Jump to navigation Jump to search
Wikimedia projects have had challenges modeling gender. Wikidata has the particular challenge of modeling gender as structured data. This documentation page is WikiProject LGBT's guidance on the topic.
Current best guidance
- As of August 2019 no on in the Wikidata network has identified any authority more knowledgeable and insightful on the topic of modeling gender as structured data than the Wikidata community. Many people in the Wikidata community intuitively grasp the complexities and implications of this challenge, and through conversations in the Wikimedia network, no one has identified the academic article, professor, advocacy organization, community organization, or insightful commentator who is capable of articulating what a large number of Wikidata contributors already understand clearly.
- Since there is no external authority with the answers, the Wikidata community has to originate its own recommendations and guidance.
- The issue is complicated and various community groups have their own strong opinions. If anyone claims to have all the answers, or to speak for a certain authoritative organization, community, or demographic, then invite them to either share their published guidance or come to Wikidata talk pages to share their knowledge.
- The discourse on this subject is outlined here first. When someone publishes more papers then share them.
- This is Wikidata, so experiment with different models and try to document why each is useful. Experiment even if it seems wrong. Many people hesitate to model gender because it seems challenging or incorrect, but even incomplete or incorrect attempts are useful for discussion especially when documented and shared.
- Assume good faith and friendly collaboration...
- ...and everyone follow the meta:friend space policy and en:Wikipedia:English Wikipedia non-discrimination policy
Why modeling gender matters
Modeling gender matters for several reasons:
- Wikidata is currently the world's authority on the gender of individuals
- Practically all Internet users who seek gender information will receive and consume Wikidata content
- Wikidata has an extraordinary position of influence and popularity
- There are years of advocacy in Wikipedia seeking to develop and promote Wikimedia content related to gender issues. This is only possible when Wikidata has data about the gender of people profiled in Wikimedia projects. Programs reliant on gender data include the following
- Gender is the most popular personal yet public seeming detail which is a challenge to model in Wikidata. If we develop the discourse and guidelines for modeling gender, then we also get insight to model traits which we protect in the en:Wikipedia:English Wikipedia non-discrimination policy
- Modeling gender in Wikidata happens at scale now anyway
- Avoiding, ignoring, or denying this issue is not productive because Wikidata does gender modeling anyway at scale, globally, for every language and culture with more data and distribution than any other resource
- There is a status quo and either we develop that into a discourse or it proceeds organically
What's important in a model
- It should be possible to enter complex gender-identities into Wikidata
- Everybody should feel comfortable with the way their gender is modeled in Wikidata
- The way we model gender should be in line with our general data standards and the way our semantics work.

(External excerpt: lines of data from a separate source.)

Crystal  Symmetry  Case  Functional  Remark  Result  experiment
zinc-blende ZnTe  -  magnesium-for-zinc substitution (MgZn), 1-in-16 replacement  HSE06@PBE  -  calculated widest gap near the Fermi level 1.940 eV; calculated gap between filled and empty levels 1.940 eV  undoped ZnTe (sphalerite, F-43m): band gap = 2.2 eV
SiC3  Imm2  -  GFN1-xTB (tight binding)  -  volume 8.4 Å³/atom  -
MgSiO3 (0 0 1)  Pnma  7.2 Å thick layer  GGA-PBE  -  mean distance to the nearest neighbour 1.822 Å; distance between the film's outermost nuclei 6.546 Å; shortest distance between two atoms 1.665 Å  -
Mg2SiGeN4  Pc  -  GGA-PBEsol  doubtful: it includes the strain energy of another functional's geometry  energy of mixing from MgGeN2 and MgSiN2 in the Pna21 structure 2.672 meV/atom  -
HfZrC2  P4/mmm  (110) surface, 4.7 Å film  PW91  doubtful  density of states within about 0.2 eV of the Fermi level 0.080 states/eV per atom  -
TiTaC2  R-3m  -  GGA-PBEsol  -  lattice constant a 3.097 Å; lattice constant c 15.11 Å  -
wurtzite BAs  P63mc  Sn substituting for As, under -2% of biaxial strain in the (0001) plane, 1 in 18  GGA-PBEsol  -  calculated widest gap near the Fermi level 0.702 eV; calculated gap between filled and empty levels 0.000 eV  undoped BAs (zincblende, F-43m): band gap = 1.82 eV
Fe2PtNi  Pmmm  -  optB88-vdW  doubtful: it includes the strain energy of another functional's geometry  formation energy -0.12 eV/atom  -
Na6ZnSn2 (0 1 0)  C2/m  5.4 Å thick layer  PET-OMAD-S (machine-learned potential)  -  surface energy 0.30 J/m2  -
In6AsP2Sb3 (10-10)  P31m  20.1 Å thick layer  WC  -  electron affinity 4.31 eV  -
diamond cubic Si  Fd-3m  (001) surface, 12.3 Å film, hydrogen-capped  GGA-PBE  -  distance between the film's outermost nuclei other than H 10.89 Å; shortest distance between two atoms other than H 2.356 Å  -
Sn3GeS2Se6  -  two-dimensional (2D) nanosheet  PBEsol+D3  doubtful  electron affinity 5.24 eV  -
ZnSiN2 (11-20)  R3m  9.3 Å thick layer  GGA-PBE  -  ionization potential 5.42 eV  -
Ta2AsP  Imm2  (010) surface, 3.4 Å film  GGA-PBEsol  doubtful: it includes the strain energy of another functional's geometry  surface energy 2.06 J/m2  -
Ge3Si3N8  Pm  neutral germanium-site vacancy (VGe) (site 1 of 3), 28-atom supercell, referenced to the pure elements  PET-OMat-S (machine-learned potential)  -  formation energy 8.83 eV  -
Li2ClF (1 1 0)  P4/mmm  7.1 Å thick layer  AM05  -  electron affinity 0.49 eV  -
M'-YTaO4  P2/c  neutral Y-on-Ta antisite, 24-atom cell  GGA-PBE  -  net spin moment of the cell 2 μB; largest spin moment on one atom 0.314 μB  -
InGaAlAs3 (0 1 0)  Imm2  6.2 Å thick layer  r²SCAN  -  surface energy 0.75 J/m2  -
BeGeAs2 (11-20)  R3m  5.7 Å thick layer  LDA  -  mean distance to the nearest neighbour 2.255 Å; distance between the film's outermost nuclei 4.240 Å; shortest distance between two atoms 2.165 Å  -
HgZnSeTe  R3m  -  Stillinger-Weber (force field)  without LO-TO splitting  highest zone-center phonon 291 cm-1  -
IrPtGeSi (0 1 0)  Pmc21  12.2 Å thick layer  r²SCAN+SOC  doubtful: it includes the strain energy of another functional's geometry  surface energy 2.05 J/m2  -
lautite (CuAsS)  -  (0 0 1) surface plane, 10.7 Å thick layer  GGA-PBEsol  -  density of states within about 0.2 eV of the Fermi level 0.421 states/eV per atom  -
C2GeSi5 (0 1 0)  Cm  7.1 Å thick layer  GGA-PBE  doubtful  density of states within about 0.2 eV of the Fermi level 0.176 states/eV per atom  -
rutile-type WO2 (1 0 0)  -  7.4 Å thick layer  GGA-PBEsol  -  work function 6.07 eV  WO2 (P21/c): work function = 4.95 eV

Computed values

According to HSE06, In replacing Ga paired with H in an interstitial position (In_Ga–H_i) in monoclinic gallium oxide has a net spin moment (charge +1) of 0 μB. According to HSE06, C replacing O paired with Li in an interstitial position (C_O–Li_i) in monoclinic hafnium oxide has a net spin moment (charge +1) of 0 μB, a net spin moment (charge 0) of 1 μB and a net spin moment (charge -1) of 0 μB. At the HSE06 level, H in an interstitial position paired with a native N interstitial (H_i–N_i) in aluminum nitride shows a net spin moment (charge +2) of 0 μB, a net spin moment (charge +1) of 1 μB, a net spin moment (charge 0) of 0 μB and a net spin moment (charge -2) of 0 μB. According to HSE06, Mg replacing Si paired with H in an interstitial position (Mg_Si–H_i) in 4H-silicon carbide has a net spin moment (charge +1) of 2 μB, a net spin moment (charge 0) of 1 μB and a net spin moment (charge -1) of 0 μB. At the HSE06 level, C on Al's site next to a vacancy of O in alpha-Al2O3 in R-3c (remark: C_Al–v_O(-4) can rearrange into a lower defect; C_Al–v_O(-4) may not be converged; C_Al–v_O can rearrange into a lower defect; the host may rearrange around C_Al–v_O(-4)) shows a net spin moment (charge -4) of 1 μB. According to HSE06, F replacing O paired with an O vacancy defect (F_O–Vac_O) in alpha-quartz germanium dioxide in P3_121, No. 152 (remark: F_O–v_O(+3) may not be converged) has a net spin moment (charge +3) of 0 μB. According to HSE06, F replacing Te paired with a Cd vacancy defect (F_Te–Vac_Cd) in cadmium telluride has a net spin moment (charge +1) of 0 μB and a net spin moment (charge -1) of 0 μB. According to HSE06, Mg on Ga's site next to Si on Ga's site in wurtzite GaN in P63mc has a net spin moment (charge 0) of 0 μB.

Computed values

Sn2GeTe6 [P-3m1] | rev-vdW-DF2 | energy of formation: -0.08 eV per atom
C6H4F8N2O6 [P-1], +1.6% biaxial strain in (100), no Poisson relaxation | rVV10 (remark: doubtful) | hole mass (harmonic mean over directions): 7.641 m_e
Al4N3P [Amm2] | vdW-DF2 | lowest optical phonon at the zone centre (negative if imaginary): 166.2 cm⁻¹
Rb2CuRhF6 [Fm-3m] | HSE06 hybrid DFT | volume: 15.1 Å³ per atom
Na3VTe4 [R3m], at 4.5 GPa | HSE06 hybrid DFT | volume: 26.3 Å³ per atom
C12H4Cl4S4 [P2_1/c], under 3 GPa | HSE06+D3(BJ) | calculated band gap: 3.18 eV
BaAuSeF [P4/nmm] | DFT-LDA | bulk modulus: 81 GPa
Pt3S2Se2Te2 [P3m1] | r²SCAN+rVV10 | energy of formation: -0.40 eV per atom
Pb3SnMgTe5 [R3m], under uniaxial strain of -2% in the [11-20] direction | vdW-DF2 | hole mass (harmonic mean over directions): 0.146 m_e
C8H10P2 [P21/c], at 1 GPa | r²SCAN+D3(BJ) | lattice constant a: 6.304 Å | lattice constant b: 7.381 Å | lattice constant c: 9.240 Å | density: 1.405 g/cm³ | mean distance to the nearest neighbour: 1.175 Å | shortest distance from H to its first shell of neighbours: 1.091 Å
In9GaPb2 [P4/mmm] | r2SCAN meta-GGA | lattice constant a: 5.081 Å | lattice constant c: 12.47 Å | density: 7.828 g/cm³ | mean distance to the nearest neighbour: 3.247 Å | shortest distance from Ga to its first shell of neighbours: 3.180 Å | longest distance from Ga to its first shell of neighbours: 3.593 Å
Pd2MnGa [Fm-3m], lattice parameters set to Co2MnGa values | WC | calculated band gap: 0.00 eV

First-principles data

Within M05, Ba2ZnO2Cl2 (C2/m) is found to have a calculated smallest direct gap of 6.952 eV.
Within HSE, InAsO4 (I41/amd) is found to have a calculated smallest direct gap of 3.860 eV.
Within B3LYP, BaSiP2O8 (C2/m) (-3% strain applied along the [010] axis) is found to have a calculated smallest direct gap of 7.694 eV.
Sn2GeS5Se (P3m1) was studied in r²SCAN, where its calculated smallest direct gap equals 0.981 eV.
Within HLE17, ZnAl4As4S (R3m) (+2.4% biaxial strain parallel to (0001)) is found to have a calculated smallest direct gap of 2.014 eV.
Within DFT-LDA, GaAl3N4 (P3m1) (uniaxial [0001] strain of +2.4%, laterally clamped) is found to have a calculated smallest direct gap of 3.133 eV. In experiments on GaAl3N4 (alloy, P63mc), the band gap is 5.2 eV (film, doped, 295 K, photoluminescence).
CaRhO6Br (P312) (keeping the CaRhO6I lattice) was studied in LAK, where its calculated smallest direct gap equals 1.044 eV.
Within HSE, Mg3ZnO4 (Pm-3m) (-1.5% strain applied along the [111] axis) is found to have a calculated smallest direct gap of 5.306 eV.
KYIn2Br6 (R3) was studied in HSE, where its calculated smallest direct gap equals 4.346 eV, its hole mass (harmonic mean over directions) equals 1.715 m_e, its shear modulus (Hill average) equals 3.24 GPa, its Young's modulus (Hill average) equals 8.89 GPa, its elastic constant C11 equals 18.78 GPa and its elastic constant C12 equals 14.00 GPa.
Within HSE, MnAlSn (I4mm) is found to have a calculated smallest direct gap of 1.989 eV.
Within SG4, CsRbLi2Te2 (P4mm) (keeping the CsRbLi2Se2 lattice) is found to have a calculated smallest direct gap of 2.005 eV.
Mg3Zn3S2Se4 (Cm) (uniaxial [010] strain of +2%, laterally clamped) was studied in revPBE0, where its calculated smallest direct gap equals 3.699 eV.
Within GFN1-xTB (tight binding), SiN2 (Pa-3) (+2% uniaxial strain along [111]) is found to have a calculated smallest direct gap of 6.841 eV.
Within TASK, K4BeP2 (R-3m) is found to have a calculated smallest direct gap of 3.424 eV.
Within HSE, Al2PSb (Pmc21) (+2.4% uniaxial strain along [001], other dimensions held) is found to have a calculated smallest direct gap of 1.479 eV.
Within HSE, Li2In2STe3 (C2) is found to have a calculated smallest direct gap of 2.242 eV and a hole mass (harmonic mean over directions) of 0.410 m_e.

Calculated properties

a-Ta0.58Bi0.25Zn0.09Al0.08O2.04 was studied in r²SCAN+rVV10 (remark: a learned potential made the glass), where its gravimetric density equals 7.739 g/cm³, its modulus of elasticity in tension equals 89.8 GPa, its mean coordination of the cations equals 5.58, its average bond distance equals 2.064 Å and its formation energy per atom equals -2.63 eV atom⁻¹.

a-Bi0.68Pb0.25Nb0.07O1.45 was studied in r²SCAN+rVV10 (remark: a learned potential made the glass), where its gravimetric density equals 8.130 g/cm³, its modulus of elasticity in tension equals 37.9 GPa, its mean coordination of the cations equals 4.82, its average bond distance equals 2.278 Å and its formation energy per atom equals -1.42 eV atom⁻¹.

amorphous silicon aluminum oxynitride (Al/(Si+Al) = 0.45, N/(N+O) = 0.48) was studied in r²SCAN+rVV10 (remark: a learned potential made the glass), where its gravimetric density equals 2.945 g/cm³, its modulus of elasticity in tension equals 177 GPa, its mean coordination of the cations equals 4.13, its average bond distance equals 1.766 Å and its formation energy per atom equals -2.09 eV atom⁻¹.

Within r²SCAN+rVV10, amorphous silicon aluminum boron oxynitride (Al/(Si+Al+B) = 0.23, B/(Si+Al+B) = 0.06, N/(N+O) = 0.3) (remark: a learned potential made the glass) is found to have a gravimetric density of 2.607 g/cm³, a modulus of elasticity in tension of 121 GPa, a mean coordination of the cations of 3.97, an average bond distance of 1.693 Å and a formation energy per atom of -2.33 eV atom⁻¹.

Calculated properties

1. boron antimonide (BSb), germanium dopant on a boron site (GeB) in a sheet, 1/16 substitution: HSEsol (remark: doubtful: the step to a band edge, which was taken from another method's bands, may not hold here) ionisation energy 5.19 eV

Simulation summary

Quantum ESPRESSO (PBE, equivalent core) run on H–Si–NH–Si(CH2)(O)–F dimers at −1% strain finished: O 1s XPS peak shift = -0.62 eV
Quantum ESPRESSO (PBE, equivalent core) run on H-Si-CH2-Si-OCH3 dimer configuration subjected to a strain of +1.5% finished: O 1s XPS peak shift = 0.02 eV, Si 2p core-level shift of the left atom = 0.47 eV
Quantum ESPRESSO (PBE, equivalent core) run on H-Si-O-Si(O)-OCH3 dimer structure at an applied strain of +1% finished: O 1s XPS peak shift = 0.34 eV, Si 2p core-level shift of the left atom = 1.22 eV, Si(2p) core-electron binding energy shift at the right atom = 2.17 eV
VASP (PBE, half hole) run on H2N–Si–Si–OCH3 surface dimer finished: O 1s XPS peak shift = -0.18 eV, Si 2p core-level shift of the left atom = 0.61 eV
r2SCAN ΔSCF with a full core hole run on Cl–Si–O–Si–Cl dimers at −1% strain finished: O 1s XPS peak shift = -0.94 eV, Si 2p core-level shift of the left atom = 1.59 eV
VASP (PBE, half hole) run on surface of NC–Si(O)(O)–CH2–Si–OH dimers strained by +0.5% finished: O 1s XPS peak shift = -0.10 eV, Si(2p) core-electron binding energy shift at the right atom = 1.22 eV
r2SCAN ΔSCF with a full core hole run on surface with H3CO–Si(NH)(O)–S–Si–H dimers at a strain of +1.1% finished: O 1s XPS peak shift = 0.50 eV, Si 2p core-level shift of the left atom = 2.60 eV
Quantum ESPRESSO (PBE, equivalent core) run on −0.5% strained surface of H2N–Si–S–Si(O)–OH dimers finished: O 1s XPS peak shift = 0.45 eV, Si 2p core-level shift of the left atom = 1.12 eV, Si(2p) core-electron binding energy shift at the right atom = 2.01 eV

- For statistical purposes data-consumers want to be able to see statistics about our coverage in specific areas as they relate to the gender of the involved people. A data-consumer who uses a simple data-model of (male/female/other) should get valid answers. The same goes for data-consumers who want to automatically generate text based on Wikidata and care for the correct grammatical gender that they should use.
- Given that in many nonenglish languages grammatical gender is very important, we should make it easy to enter basic gender information even if we don't know much about the subject.
- Data-consumers like infoboxes that ask Wikidata for a truthy value should get a value that's not misleading (a truthy value returns the highest-ranked statement and strips qualifiers away).